The booklet argues that aid recipients are overwhelmed by the multitude of agencies that offer support after a civil war or after an authoritarian regime has ended. To make the most of aid, the recipients need to know who they are dealing with and what to expect of partners. Accordingly, the authors spell out how bilateral organisations differ from multilateral ones and how profit-making agencies differ from non-profits. It admits that the distinctions are not always clear cut, for instance, when a government agency is registered as a private-sector company which is owned by the state. The booklet also provides a short overview of what tools aid agencies use – from budget support to staff training.

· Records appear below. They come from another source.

According to rev-vdW-DF2, Ge1 Mn1 O2 (Cmc2₁) (-2% (010) biaxial strain) has an electron band mass of 0.48 m0.
According to r²SCAN, Sr3MnN3 (P63/m) (+1% biaxial strain in the (0001) plane) has a strain component in the direction normal to (0001) of -0.648 %.
At the HSE06+D3 level, rhombohedral Bi2Se3 (R-3m) (+1.5% uniaxial strain along [1-100]) shows a theoretical E_gap of 0.88 eV. Measurements on unstrained Bi2Se3 (R-3m) find a band gap of 0.29 eV.
According to MACE-MPA-0 (machine-learned potential), Cr2 Mn1 Se6 Si1 (R3) has a bulk modulus of 64 GPa.
According to TASK, Li2BaGeSTeSe2 (Cm) has a theoretical E_gap of 2.06 eV.
According to r²SCAN, ZnTe (P63mc) (-1% biaxial strain in the (0001) plane) has an atomic volume of 28.1 Å^3/atom. Experiment gives unstrained ZnTe (F-43m) a volume of 28.08 Å³/atom (diffraction).
At the PBEsol+D3(BJ) level, Ga2AlP3 (Cm) (Cm order with 50% unlike pairs) shows a theoretical Eg (direct) of 1.460 eV.
According to EAM (force field), Ni1 Pd1 Ti2 (Pm) (remark: doubtful) has a modulus of rigidity (Hill average) of 31.15 GPa, an isotropic Young's modulus in the Voigt–Reuss–Hill (VRH) scheme of 86.43 GPa, a Hill-averaged Poisson ratio of 0.387, a longitudinal sound speed in the polycrystalline material of 4.939 km/s, a vt (polycrystal) of 2.119 km/s and a Debye temperature ΘD from the average sound velocity of 285.3 K.
According to BEEF-vdW, Ag4In (R-3m) has a ΔEf of 0.04 eV atom⁻¹.
According to rev-vdW-DF2, Bi7 Sb1 Se12 (Pm) has an atomic volume of 28.2 Å^3/atom.
At the PBE0 level, TiSiO₄ (titanium orthosilicate) (Pmmm) shows a theoretical Eg (direct) of 3.614 eV.
According to GGA-PBEsol, Al1 Nb4 (Fmmm) (under uniaxial strain of +1.5% in the [001] direction) has an atomic volume of 17.2 Å^3/atom.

{"formula": "BaF2", "sg": "Cmc21, no. 36", "xc": "r2SCAN+rVV10", "magnetic moment [μB/atom]": 0.00}
{"formula": "Ag2HgO2", "sg": "P41212, no. 92", "xc": "r2SCAN+rVV10", "magnetic moment [μB/atom]": 0.00}
{"formula": "LiAsSe", "sg": "P21/m, no. 11", "xc": "r²SCAN", "magnetic moment [μB/atom]": 0.00}
{"formula": "NaBi3O4I2", "sg": "Cmcm, no. 63", "xc": "GGA-PBE", "magnetic moment [μB/atom]": 0.00}
{"formula": "Th3Pd3Sb4", "sg": "I-43d, no. 220", "xc": "GGA-PBE", "magnetic moment [μB/atom]": 0.00}
{"formula": "UFe2Si2", "sg": "I4/mmm, no. 139", "xc": "r²SCAN", "magnetic moment [μB/atom]": 0.43}
{"formula": "SrPdTe", "sg": "P63/mmc, no. 194", "xc": "GGA-PBE", "magnetic moment [μB/atom]": 0.00}
{"formula": "CuSeO4·H2O", "sg": "P-1, no. 2", "xc": "r2SCAN+rVV10", "magnetic moment [μB/atom]": 0.00}
{"formula": "Tl2CoI4", "sg": "P21/m, no. 11", "xc": "r2SCAN+U+rVV10", "magnetic moment [μB/atom]": 0.00}
{"formula": "RaHfF6", "sg": "Fm-3m", "xc": "GGA-PBEsol", "magnetic moment [μB/atom]": 0.00}
{"formula": "HoLuS3", "sg": "R32, no. 155", "xc": "r²SCAN", "remark": "4f moments left out", "magnetic moment [μB/atom]": 0.00}
{"formula": "ZnCoMn2F8", "sg": "Immm, no. 71", "xc": "GGA-PBE", "magnetic moment [μB/atom]": 0.00}
{"formula": "Rb2NiP2", "sg": "I4/mmm, no. 139", "xc": "r²SCAN", "magnetic moment [μB/atom]": 0.00}
{"formula": "LiCuMnSe2", "sg": "P3m1, no. 156", "xc": "r²SCAN", "magnetic moment [μB/atom]": 0.00}
{"formula": "LiZn2AlS4", "sg": "I-42m, no. 121", "xc": "r²SCAN", "magnetic moment [μB/atom]": 0.00}
{"formula": "NaAgBr2", "sg": "P4/mmm, no. 123", "xc": "r²SCAN", "magnetic moment [μB/atom]": 0.00}
{"formula": "La2NiN2", "sg": "I4/mmm, no. 139", "xc": "r²SCAN", "magnetic moment [μB/atom]": 0.00}
{"formula": "YMgAu2", "sg": "Fm-3m", "xc": "r²SCAN", "magnetic moment [μB/atom]": 0.00}
{"formula": "Fe3O2F5", "sg": "Cc, no. 9", "xc": "r2SCAN+U", "magnetic moment [μB/atom]": 0.00}
{"formula": "RbNi3O4", "sg": "P4/mmm, no. 123", "xc": "r2SCAN+rVV10", "remark": "the magnetic order is undecided", "magnetic moment [μB/atom]": 0.38}
{"formula": "MgCo2Ga5", "sg": "Pnnm, no. 58", "xc": "GGA-PBE", "magnetic moment [μB/atom]": 0.00}
{"formula": "Y3Mn2N5", "sg": "Immm", "xc": "r²SCAN", "magnetic moment [μB/atom]": 0.00}
{"formula": "LiLaH3", "sg": "Pm-3m, no. 221", "xc": "GGA-PBE", "magnetic moment [μB/atom]": 0.00}
{"formula": "Pt2Ge", "sg": "Fm-3m, no. 225", "xc": "GGA-PBE", "magnetic moment [μB/atom]": 0.00}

The authors point out common misconceptions. Examples include:

  • Western donors are naïve to expect innovative information technology to always serve democratisation. It can also serve disinformation.
  • The young generation is not always a force for a more open society. Traumatised youngsters can just as well develop a longing for the kind of security that strongmen promise.
  • Elections, moreover, do not always lead to more accountability. If relevant forces are suspected of manipulating the event, elections may trigger violence and exacerbate distrust.

The most important point, however, is that “all good things” do not always go together. In the 1990s, donor governments and aid agencies generally believed that market economies and democracies go hand in hand. An often ignored implication, as the IFIT warns, is that botched economic reforms will thwart the transition to democracy.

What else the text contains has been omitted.